Using the bylaws text on shareholder meetings, what are the answers to these questions?
1. On which day is the annual meeting held each year, if that day is not a legal holiday and the Board of Directors has not designated a different time?
2. How much of the outstanding common stock must shareholders hold for their written request to require that a special meeting be called?
3. Who signs the notice of each meeting of shareholders?

Document text Start Marker

Section 1.     Annual Meetings of Shareholders

     The annual meeting of the Shareholders for the election of
the Board of Directors and the transaction of such further
business as may come before the meeting shall be held at the
Company's offices on the fourth Thursday of April each year (or
in the event such day is a legal holiday, on the day next
following which is not a legal holiday), unless by resolution of
the Board of Directors in any year a different time is
designated.  Meetings of the shareholders may be held either
within or without the State of Florida.

Section 2.     Special Meetings of Shareholders

     Special meetings of the shareholders may be called by the
President or the Board of Directors whenever he or they deem it
proper and shall be called by the President or by the Board of
Directors upon the written request of shareholders holding a
majority of common stock outstanding.  Such meetings may be held
either within or without the State.

Section 3.     Notice of Meetings of Shareholders

     A notice of each meeting of shareholders, signed by the
Secretary, shall be mailed to each shareholder having the right
and entitled to vote at such meeting, at his address as it
appears on the records of the Corporation, not less than 10 nor
more than 60 days before the date set for the meeting.  If any
such shareholder's address is unknown, notice shall be given by
advertising once, in some newspaper published in Tampa, Florida
within the time above specified for served or mailed notice.  If
any shareholder shall transfer any of his stock after notice, it
shall not be necessary to notify the transferee.  Any
shareholder, however, may waive notice of any meeting, either
before, at or after such meeting.

Document text End Marker
Data under study Start Marker

Estimates, from a fitted model

Columns: ML-estimated band gap [eV]; ML-estimated highest zone-center phonon frequency [wavenumbers]; ML-estimated formation energy [eV/at.]; ML-estimated volume per atom [Å³ per atom]
Ce6Eu2S11 | 1.48 295 -2.43 24.1
Rb<sub>0.9</sub>Cs<sub>0.1</sub>CdB<sub>3</sub>O<sub>6</sub> | 4.05 1530 -2.41 13.33
K2SrNb2O7 | 3.40 806 -2.89 14.48
Ag<sub>2</sub>CeS<sub>7</sub>Tl<sub>2</sub> | 1.35 394 -0.64 23.8
Nd0.96Tb0.04OF | 5.88 482 -4.16 14.86
CuSbPbS0.5Se2.5 | 0.90 282 -0.34 25.0
BLaO<sub>6</sub>Sc<sub>2</sub> | 5.68 1125 -3.67 11.95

Data under study End Marker

*Completed task*:
1. The fourth Thursday of April.
2. A majority.
3. The Secretary.